EXERCISE DIRECTIONS ▸
Check each statement against the article on Capital Square's apartment projects in Scott's Addition, which comes before the rows. Answer yes or no for each, quoting the words of the article that decide it.
1. The apartment building planned for 2911 W. Moore St. is to have 250 units.
2. The half-acre site that Capital Square bought last month cost $2.9 million.
3. Jake Baum was hired as Capital Square's executive vice president of development.

QUOTED PASSAGE ▸
Innsbrook-based firm drops $1.6M for half-acre in Scott’s Addition

Coined Scott’s Collection One, this five-story, 80-unit building at 3000 and 3008 W. Clay St. will be one of several apartment buildings developed by Henrico-based Capital Square. (510 Architects)

As it makes its first foray into from-scratch development, a local real estate firm has closed on the first piece of what’s planned to be three buildings, including an 11-story tower, in one of Richmond’s most sought-after neighborhoods.

Henrico-based Capital Square last month paid $1.6 million for a half-acre site at 2900 and 2904 W. Clay St., where it plans a five-story, 60-unit apartment building.

Louis Rogers (Submitted)

The firm, based in Innsbrook and run by founder and CEO Louis Rogers, is also under contract to purchase nearby 2911 W. Moore St., where an 11-story, 250-unit apartment building will rise as the tallest in the neighborhood, as well as 3000-3008 W. Clay St., which will house a five-story apartment building with 80 apartments and on-site parking.

The three projects, dubbed Scott’s Collection, are a $90 million undertaking that marks Capital Square’s initial push into development after years of acquiring existing apartment, office and retail properties using pooled funds from 1031 exchanges.

“The time for us to move forward with this is now, because Scott’s Addition – and much of the city – is on fire,” Rogers said. “Typically, we’re the ones to invest in such a project after it’s been developed and has been in business for a while, but given what’s happening in the market … We think it’s time to invest in the market.”

Capital Square has added to its ranks as it transitions into development.

Adam Stifel, a former Washington, D.C. developer with a knack for infill multifamily development, recently joined the firm to serve as its executive vice president of development. It also hired Jake Baum, a former business associate of Stifel’s development firm in Washington, as Capital Square’s development manager.

They’ll oversee the Scott’s Collection’s development, along with additional acquisitions across the region.

DATA ▸
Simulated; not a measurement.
{"formula": "TaNb2Ru5B2", "space_group": "P4/mbm", "property": "optical response and colour of a metal", "method": {"name": "r²SCAN", "program": "dft", "known_error": "In our tests on 21 metals, its reflectance near 633 nm missed the measured one by 4 percentage points in the median, but by 19 to 28 in copper, TiN and AuAl₂, and in an earlier test by 38 in VN."}, "notes": ["The spectrum is that of independent particles, without local fields or spin–orbit coupling. The free electrons' damping isn't calculated, but taken as 0.1 eV. The transitions between bands are smeared by 0.1 eV, and their lifetimes, which would smooth peaks and dips, are left out.", "A reflectance is a flat surface's at normal incidence, and the colour is that of its mirror reflection in daylight. They and ε are means over polarisations. The film is free-standing and has that mean ε, and the sunlight is AM1.5G. The sphere is far smaller than the wavelength, and a value for a range is a mean over photon energy.", "The lowest plasmon is taken as the first energy at which ε₁ rises through zero with an ε₂ under 2, or under 5 if that zero is sharp."], "caution": "Some of these results are doubtful; see the notes after them.", "values": {"unscreened_plasma_energy_of_free_electrons_eV": 2.72, "least_unscreened_plasma_energy_over_polarisations_eV": 1.21, "polarisation_of_plasmon_and_onset": "along c", "lowest_plasmon_eV": null, "interband_onset_eV": 0.61, "reflectance_percent": {"450 nm": 57, "550 nm": 58, "633 nm": 56, "650 nm": 56}, "permittivity_at_633_nm": {"ε1": 27, "ε2": 29}, "interband_ε2": {"0.5 eV": 2.4, "0.75 eV": 4.4, "1 eV": 13, "1.25 eV": 23, "1.5 eV": 25, "2 eV": 30, "3 eV": 32, "5 eV": 17}, "colour_CIELAB": {"L*": 80, "a*": -1, "b*": 0, "C*": 1}, "sunlight_absorbed_by_an_opaque_piece_percent": 45, "daylight_through_a_10_nm_film_percent": 11, "width_of_hyperbolic_range_eV": 0.34, "absorption_of_a_small_sphere_in_water_um2_per_um3": {"400 to 700 nm": 5.8, "700 to 1350 nm": 1.8}, "mean_interband_ε2_from_800_to_2500_nm": 14}, "structure": {"cell": {"a": 9.414, "c": 2.994}, "sites": [["Ta", "2a", 0, 0, 0], ["Nb", "4g", 0.1763, 0.6763, 0], ["Ru", "2c", 0, 0.5, 0.5], ["Ru", "8j", 0.0711, 0.2185, 0.5], ["B", "4g", 0.3789, 0.8789, 0]], "relaxed_in": "r²SCAN", "starting_structure": "a calculated one from the Alexandria database"}, "ground_state": {"method": "r²SCAN", "program": "dft", "energy_above_hull_meV_per_atom": 0, "magnetic_order": "none"}, "notes_on_the_results": {"notes": ["The free electrons' plasma energy is 2.72 eV (1.2 across c and 4.4 along c). The plasmon is given for light polarised along c, where the crystal conducts best. That polarisation's ε₁ first rises through zero at 0.71 eV, but with an ε₂ of 6.9 that is too damped to count as a plasmon. That polarisation has no plasmon up to 24 eV.", "Up to 8 eV, the mean ε₂ of the transitions between bands has a local peak of 34 at 2.4 eV. For light polarised along c, the ε₂ of the transitions between bands first reaches 1 at 0.61 eV.", "Between 0.5 and 5 eV, a small sphere of it in water absorbs with its most prominent peak at 0.69 eV, where its cross-section for each volume is 3.4 μm² per μm³ and ε is −2.0 + 7.2i for the polarisation that absorbs most. By 5 eV that cross-section has risen further, to 30. The sphere's plasmon needs ε₁ near −3.5 and a small ε₂.", "From 0.3 eV, the lowest energy that is looked at, to 0.64 eV the crystal is hyperbolic: ε₁ is negative for one polarisation and positive for another, and in both larger in size than ε₂. The loss matters least at 0.41 eV, where ε is 27 + 7.0i across c and −74 + 27i along c. Its upper end is set by the negative ε₁, and just beyond it ε is −7.6 + 8.0i along c.", "Its free electrons move almost only along one direction. Such a metal often opens a gap by a Peierls distortion, which needs a larger cell or less symmetry than the relaxation allows."]}, "run_times": {"this_property": ["r²SCAN single point with independent-particle optics (20 atoms, 256 k-points, 291 bands, k·p interpolation between the k-points): 3.8 min on 4 vCPUs (AMD EPYC)."]}}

SOLUTION TO THIS EXERCISE ▸
1. Yes: "2911 W. Moore St., where an 11-story, 250-unit apartment building will rise"
2. No: "last month paid $1.6 million for a half-acre site"
3. No: "It also hired Jake Baum, a former business associate of Stifel’s development firm in Washington, as Capital Square’s development manager."